» Action item: According to the page excerpt on the solution components of the ensemble module, in what format does the GradientBoostingRegressorSolution class allow scikit-learn models to be stored?

Skip to content

Solution

This section documents the solution components of the ensemble module.

solution

Defines sklearn.ensemble solution interoperability.

This module provides classes for interoperability between scikit-learn ensemble models and Nextmv's serialization format.

CLASS DESCRIPTION
GradientBoostingRegressorSolution

A Pydantic model representing scikit-learn's GradientBoostingRegressor.

RandomForestRegressorSolution

A Pydantic model representing scikit-learn's RandomForestRegressor.

GradientBoostingRegressorSolution

Bases: BaseModel

Gradient Boosting Regressor scikit-learn model representation.

You can import the GradientBoostingRegressorSolution class directly from ensemble:

from nextmv_sklearn.ensemble import GradientBoostingRegressorSolution

This class provides methods to convert between scikit-learn's GradientBoostingRegressor and a serializable Pydantic model representation. It allows scikit-learn models to be stored in JSON format and restored later with all their properties intact.

» Data under study:
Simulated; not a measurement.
{"formula": "Zr2TiPd4As4", "space_group": "Pm", "property": "plasma frequency and Fermi velocity", "method": {"name": "r²SCAN", "program": "The DFT code and BoltzTraP2 26.3.1", "known_error": "In our tests on 28 metals, its plasma frequencies missed the measured ones by 13% in the median and were mostly too high, most of all in the magnets Fe and FeSn, at 1.7 and 2.6 times the measured."}, "notes": ["BoltzTraP2 interpolated the bands from 2126 irreducible k-points. The sums over the Fermi surface are at 300 K, without spin–orbit coupling. The plasma frequency is Drude's, unscreened. All electrons are taken to have one mean free path λ, which isn't calculated. Correlations that make electrons heavier are left out."], "caution": "Some of these results are doubtful; see the notes after them.", "structure": {"cell": {"a": 6.513, "b": 3.885, "c": 7.672, "beta": 90.69}, "sites": [["Zr", "1a", 0, 0, 0], ["Zr", "1b", 0.0837, 0.5, 0.3805], ["Ti", "1a", 0.5043, 0, 0.8716], ["Pd", "1a", 0.3985, 0, 0.2584], ["Pd", "1a", 0.9065, 0, 0.6294], ["Pd", "1b", 0.1805, 0.5, 0.7498], ["Pd", "1b", 0.6886, 0.5, 0.1276], ["As", "1a", 0.3263, 0, 0.5758], ["As", "1a", 0.794, 0, 0.3164], ["As", "1b", 0.296, 0.5, 0.0606], ["As", "1b", 0.7615, 0.5, 0.8051]], "relaxed_in": "r²SCAN", "starting_structure": "a calculated one from the Open Quantum Materials Database"}, "values": {"plasma_frequency_eV": 0.83, "rms_fermi_velocity_1e5_m_per_s": 2.11, "resistivity_times_mean_free_path_1e-16_ohm_m2": 162, "lowest_plasma_frequency_eV": 0.6, "highest_plasma_frequency_eV": 0.96, "resistivity_times_mean_free_path_along_best_axis_1e-16_ohm_m2": 107, "resistivity_times_mean_free_path_along_worst_axis_1e-16_ohm_m2": 299}, "ground_state": {"method": "r²SCAN", "program": "dft", "energy_above_hull_meV_per_atom": 0, "magnetic_order": "none"}, "notes_on_the_results": {"notes": ["The plasma frequency is 0.96 eV along b, 0.88 at 11° from [101] and 0.60 at 2° from [10−1], with a root mean square of 0.83. On their own k-mesh, these sums have 0.10 states per eV and atom at the Fermi level.", "The resistivity times λ is 107 × 10⁻¹⁶ Ω m² along b, 171 at 17° from [101] and 299 at 8° from [10−1], with a harmonic mean of 162.", "In this method it has few carriers, whose number rests on a slight overlap of the bands, so these figures are only rough."]}, "run_times": {"this_property": ["r²SCAN single point with band energies, 8 runs (11 atoms, 240 k-points): from 18 s (bands at 105 k-points) to 79 s (bands at 1,063 k-points) on 16 vCPUs (AMD EPYC), summing to 6.0 min.", "BoltzTraP2, band interpolation and Boltzmann transport, 4 runs (11 atoms, 4 bands): from 2 s (105 irreducible k-points) to 21 s (2,126 irreducible k-points) on 4 vCPUs (AMD EPYC), summing to 29 s.", "Together these used 97 vCPU-minutes."]}}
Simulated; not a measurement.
{"formula": "ZnGa2O4", "space_group": "Fd-3m", "property": "the optical frequencies, with the atoms that move in each", "method": {"name": "lattice dynamics at Γ, starting from the crystal as relaxed in optB86b-vdW", "program": "VASP 6.6.1", "run_in": "optB86b-vdW", "as_run": ["VASP calculated the vibrations at Γ from displacements in optB86b-vdW, for the relaxed crystal."], "in_general": "The harmonic frequencies at the zone centre of the primitive cell are calculated in the ground state's own method and magnetic order, for a metal or an insulator. They leave out the longitudinal shift, anharmonicity and the rest of the zone, so they can't show that a crystal is stable. Against 15 or more crystals' measurements, r²SCAN's and HSE06's highest frequency was typically 2 or 3% off, more if soft. Our DFT code gives the force constants, or VASP the forces on displaced atoms, from which our own scripts take them. The scripts impose the crystal's symmetry and the acoustic sum rule, and find the modes."}, "notes": ["VASP calculated the vibrations at Γ from displacements in optB86b-vdW, for the relaxed crystal."], "structure": {"origin_choice": 2, "cell": {"a": 8.395}, "sites": [["Zn", "8a", 0.125, 0.125, 0.125], ["Ga", "16d", 0.5, 0.5, 0.5], ["O", "32e", 0.2614, 0.2614, 0.2614]], "relaxed_in": "optB86b-vdW", "starting_structure": "a calculated one from the Materials Project"}, "values": {"lowest_optical_vibration_at_Γ_in_cm⁻¹": 125, "highest_vibration_at_Γ_without_the_longitudinal_shift_in_cm⁻¹": 676}, "notes_on_the_results": {"notes": ["Optical vibrations at Γ in cm⁻¹, each with the element that has the largest share of its kinetic energy: 125 (×3, 93% Ga), 165 (×3, 54% Zn), 177 (×3, 95% Zn), 207 (×2, 99% Ga), 318 (×3, 100% O), 319 (×3, 70% Ga), 351 (×2, 100% O), 379 (×3, 66% O), 390 (99% Ga), 404 (×3, 93% O), 444 (×3, 96% O), 526 (×2, 99% O), 536 (×3, 91% O), 575 (×3, 99% O), 664 (99% O), 676 (100% O). In a polar crystal these are the transverse frequencies.", "Each element's frequency in cm⁻¹, if one of its atoms moved in every primitive cell, all in step, with the other atoms held, as a root mean square over sites and directions: Zn 201, Ga 254 and O 462. The root mean square of all the frequencies at Γ, with the three acoustic ones as zero, is 382 cm⁻¹."]}, "run_times": {"this_calculation": ["VASP, optB86b-vdW forces in one displaced cell for Γ phonons, 4 runs (14 atoms, 5×5×5 k-mesh): 1.9 to 2.2 min each on 16 vCPUs (AMD EPYC), summing to 8.6 min."]}}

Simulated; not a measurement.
{"formula": "TaIrAl2", "space_group": "P4/mmm", "property": "orbital make-up of the electronic states", "method": {"name": "r²SCAN, with Löwdin's projections of the states", "program": "our DFT code", "known_error": "In our tests on 61 crystals, our DFT code and VASP agreed within 0.05 eV on a centre and 1 point on a share nine times in ten, but another choice of orbitals often changes a share by 10 to 60% of itself, and typically moves a centre by 0.1 eV, or by 0.3 for an early metal's d and 0.7 for a metal's p."}, "notes": ["Our DFT code projects the states on free atoms' orbitals, made orthogonal by Löwdin's method, and our own script averages over energy, so counts and shares are approximate.", "A shell's centre is the mean energy of the middle 80% of its filled states, over all its element's atoms, and its marks are the means around their 10% and 90% points. Its count includes its share of the bonds, so a formally empty shell has one too.", "Energies are from the Fermi level, and states are counted down to −12 eV, or −17 for Ta 5d and Al 3p. A shell may have gaps between its marks, so its centre is a mean and needn't be a level. Weight in a distant band can pull a mark far out, and the centre too.", "Densities of states are of both spins, and are converged to about 5%, except beside narrow peaks and in dips. Those at the Fermi level are averaged over about 0.1 eV, so beside a steep edge they take in its tail.", "The rest of the states lies in shells that aren't named, such as most elements' outer s, or in no orbital, as between the atoms. Most metals' empty p shells aren't projected on, so their neighbours' counts and shares take in part of that weight.", "These states are calculated without spin–orbit coupling, which would split Ir 5d and Ta 5d."], "values": {"filled_shells": {"Ta 5d": {"electrons_per_atom": 4.2, "centre_eV": -2.46, "lower_mark_eV": -5.4, "upper_mark_eV": -0.8}, "Ir 5d": {"electrons_per_atom": 8.2, "centre_eV": -3.82, "lower_mark_eV": -6.6, "upper_mark_eV": -1.8}, "Al 3p": {"electrons_per_atom": 2.2, "centre_eV": -4.55, "lower_mark_eV": -8.4, "upper_mark_eV": -1.5}}, "states_at_the_fermi_level_per_eV_per_atom": 0.23, "mean_states_per_eV_per_atom_in_ranges_from_the_fermi_level": {"−1.5 to 0 eV": 0.39, "−0.3 to 0 eV": 0.21, "0 to 0.3 eV": 0.24, "0 to 1.5 eV": 0.45}, "shares_at_the_fermi_level_percent": {"Ta 5d": 55, "Al 3p": 18, "Ir 5d": 16, "the rest": 11}, "states_at_the_fermi_level_per_eV_per_atom_of_its_element": {"Ta 5d": 0.5, "Ir 5d": 0.14, "Al 3p": 0.084}}, "structure": {"cell": {"a": 2.921, "c": 7.015}, "sites": [["Ta", "1a", 0, 0, 0], ["Ir", "1b", 0, 0, 0.5], ["Al", "2h", 0.5, 0.5, 0.2816]], "relaxed_in": "r²SCAN", "starting_structure": "a calculated one from the Alexandria database"}, "ground_state": {"method": "r²SCAN", "program": "our DFT code", "energy_above_hull_meV_per_atom": 74, "magnetic_order": "none"}, "notes_on_the_results": {"notes": ["Within 1.5 eV of the Fermi level the density of states, per eV and atom and averaged over about 0.1 eV, is highest (0.71) at +1.40 eV. Within 1.5 eV of the Fermi level it is lowest (0.20) at −0.35 eV."]}, "run_times": {"this_property": ["Our DFT code, r²SCAN single point with density of states (4 atoms, 720 k-points, 4,840-point k-mesh for the density of states): 15 s on 4 vCPUs (AMD EPYC)."]}}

» Answer to the exercise: JSON format